Old Man Sweaters and Broken Clocks


As I sort through my clothing, tossing the desirables into a large garbage bag to soon drag up to Brooklyn, I keep my sweaters aside, reminding myself that it is indeed fall. The smokey sky, puffs of air that escape my lungs in the morning, and giant spider outside my screen door all remind me of this fact as we approach jacket season together. 

Later, sitting outside my hometown coffee shop, I watch a puddle of dog urine slowly creep along the street, evaporating slowly. I wonder where those piss molecules go to, and start thinking about cloud filters, Brita filters, and an idea for a Prozac filter my mother had jokingly come up with years ago. Like the pee, time trickles onwards, though the grey sky shows no sign of the sun's progression. Truthfully, days like today seem to hover as we wrap our jackets more tightly around ourselves, turning on our heat and moving indoors. My latte grows colder, my only sense of time.

I don't feel, but rather know that our move to a new city is imminent, through packing, through phone calls, through the fading shadows of summer. A classic rock station sings songs about days I don't remember, days I never lived through and I feel as though I myself am floating. The world is built not of concrete, but of whisps of cloud and smoke and small accomplishments: two guitars sold, half a home packed, small assignments completed, successful book recommendations to my boyfriend. 

While I do homework, he reads a book on American Noir that I lent him, a book I had purchased years back from the Smithsonian.
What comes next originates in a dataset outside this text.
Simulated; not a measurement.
{"formula": "CrNb3Se6", "space_group": "P1", "property": "refractive index and optical absorption", "method": {"name": "r²SCAN by independent particles, moved to HSE06's gap, without excitons, local fields, phonons or spin–orbit coupling", "program": "dft", "known_error": "Our tests don't cover a spectrum that fails its checks."}, "notes": ["HSE06 can open a false gap in a magnetic chalcogenide, pnictide or intermetallic compound of V, Cr, Fe, Co or Ni that is really a metal, or make a real gap far too wide: in one of our tests three times the measured one.", "Coordinates of k are in the reciprocal axes of the conventional cell.", "The remaining notes are on the crystal's structure and ground state.", "r²SCAN can choose the wrong magnetic order, or give one to a crystal that really has none."], "caution": "Some of these results are doubtful; see the notes after them.", "values": {"refractive_index_at_589_nm": null, "onset_of_direct_absorption_at_1_per_μm_eV": null}, "structure": {"cell": {"a": 6.202, "b": 6.216, "c": 7.168, "alpha": 89.89, "beta": 114.68, "gamma": 119.78}, "sites": [["Cr", "1a", 0, 0, 0], ["Nb", "1a", 0.4028, 0.2355, 0.5018], ["Nb", "1a", 0.663, 0.784, 0.4854], ["Nb", "1a", 0.9504, 0.5011, 0.4935], ["Se", "1a", 0.1778, 0.7688, 0.2535], ["Se", "1a", 0.1783, 0.9328, 0.7471], ["Se", "1a", 0.4914, 0.4192, 0.1976], ["Se", "1a", 0.497, 0.5992, 0.7543], ["Se", "1a", 0.843, 0.2492, 0.7558], ["Se", "1a", 0.8594, 0.0988, 0.2566]], "relaxed_in": "r²SCAN", "starting_structure": "a calculated one from the Alexandria database"}, "ground_state": {"method": "r²SCAN", "program": "dft", "energy_above_hull_meV_per_atom": 80, "magnetic_order": "ferromagnetic"}, "notes_on_the_results": {"notes": ["The unshifted direct gap is under 0.15 eV. The dipoles grow as one over that gap, and a shift doesn't shrink them, so the absorption near the edge can be far too high. So none of the figures in these notes is given as a value.", "Optical spectrum by independent particles, in the DFT code with r²SCAN, without excitons, local fields, phonons or spin–orbit coupling. Every transition is moved up by 0.29 eV, which makes the least direct gap 0.44 eV, as in HSE06. The band gap in HSE06 is 0.41 eV, and without phonons nothing is absorbed between the two.", "The transition across r²SCAN's least direct gap, at a point near k = (0.06, 0.14, −0.1), is weak: its Kane energy 2|p|²/m is 0.25 eV, as a mean over polarisations. The first one at that point whose mean Kane energy is 1 eV or more lies 2.18 eV higher.", "Averaged over polarisations, absorption reaches 1 per μm (10⁴ cm⁻¹) at 0.46 eV, which is 0.05 eV above the band gap of 0.41 eV, and 10 per μm at 0.79 eV. At 589 nm (2.10 eV) it is 35 per μm.", "Some polarisation reaches 1 per μm at 0.44 eV, and at 0.57 eV all of them do, a spread of 0.13 eV. The first polarisation lies at 28° from c and the last at 22° from b, 78° apart.", "Up to 7 eV, the mean ε₂, smoothed by 0.1 eV, has peaks of 18 at 1.1 eV and 13 at 3.2 eV.", "With the ions held, the mean permittivity is 22.72 in the static limit, for a long-wave index of 4.77 and a birefringence of 0.473. At 589 nm the mean refractive index is 3.28 (3.36 at 26° from b, 3.00 at 41° from c and 3.50 at 54° from c), with a birefringence of 0.496. That photon's energy lies above the direct gap, so the index there is the real part of a complex one, and can change fast with the wavelength. The mean index doesn't rise from 656 nm to 486, where it is 3.60 and 3.39, so it has no Abbe number.", "Sunlight (AM1.5G) offers 66.9 mA/cm² above the band gap of 0.41 eV, of which a film 500 nm thick on a mirror, with no reflection at its front, absorbs 66.4. With only the radiative loss of a perfect absorber with that gap, the film's efficiency would be 10.2%.", "The shift exceeds the gap that it corrects, so the strength of the absorption near the edge is uncertain. In a magnet one shift for all transitions is crude, and those within an ion's own shell, which colour many such crystals, are missing.", "The remaining notes are on the crystal's structure and ground state.", "The crystal lies 80 meV per atom above another structure of this formula, one from the Materials Project in space group P6_322.", "Calculated moments can open a gap as narrow as this crystal's in one that is really a metal, as r²SCAN's do in TaSe₂, though a real gap may also be wider."]}, "run_times": {"this_property": ["HSE06 single point with band energies, 4 runs (10 atoms, 48 k-points, spin-polarised): from 91 s (bands at 14 k-points) to 3.3 min (bands at 12 k-points) on 16 vCPUs, summing to 8.1 min.", "PBEsol+U single point, 6 runs (10 atoms, 12 k-points, spin-polarised): 8 to 15 s each on 4 vCPUs (AMD EPYC), summing to 67 s.", "PBEsol+U search for the lowest filling of the orbitals (10 atoms, 12 k-points, spin-polarised, light settings): 65 s on 4 vCPUs (AMD EPYC).", "PBEsol+U single point, 2 runs (10 atoms, 12 k-points, spin-polarised): 18 to 21 s each on 4 vCPUs (AMD EPYC).", "r²SCAN single point with independent-particle optics (10 atoms, 224 k-points, 112-point k-mesh for the optics, 137 bands, k·p interpolation between the k-points, spin-polarised): 2.8 min on 16 vCPUs (Intel Xeon).", "r²SCAN single point with independent-particle optics (10 atoms, 224 k-points, 1 k-point for the optics, 33 empty bands, spin-polarised): 2.0 min on 16 vCPUs (Intel Xeon).", "Together these used 3.6 vCPU-hours."]}}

It's fascinating how strongly noir is rooted in the disillusionment of the post WW2 era, stemming from artists who had grown discontent with their government, but rather than preaching outright dissent, they internalized their feelings into tragic anti-heroes and brutal femme fatales. For a brief period, I had contemplated doing my senior thesis on the relationship between post-war disillusionment, noir novels and film, and the psychological stages of mourning. Well, I guess it's still a consideration.

A Thought: Nothing is isolated into it's own field. Look at noir, a dark artistic movement that stems from history and mirrors psychology. Think of how mathematical music is, how scientific color theory is. These interconnections are where the most growth and transcendence can occur for a creative person, by playing on the interconnections and stretching them to their utmost reaches.

A Find: Not necessarily new, but the film Double Indemnity, adapted from the novel by James M. Cain by director Billy Wilder, is an amazing film and one of the earliest big-time American noir films. Starring Fred McMurray, Barbara Stanwick, and Edward G. Robinson, it's a forerunner off of which many later noir films have been adapted and modeled.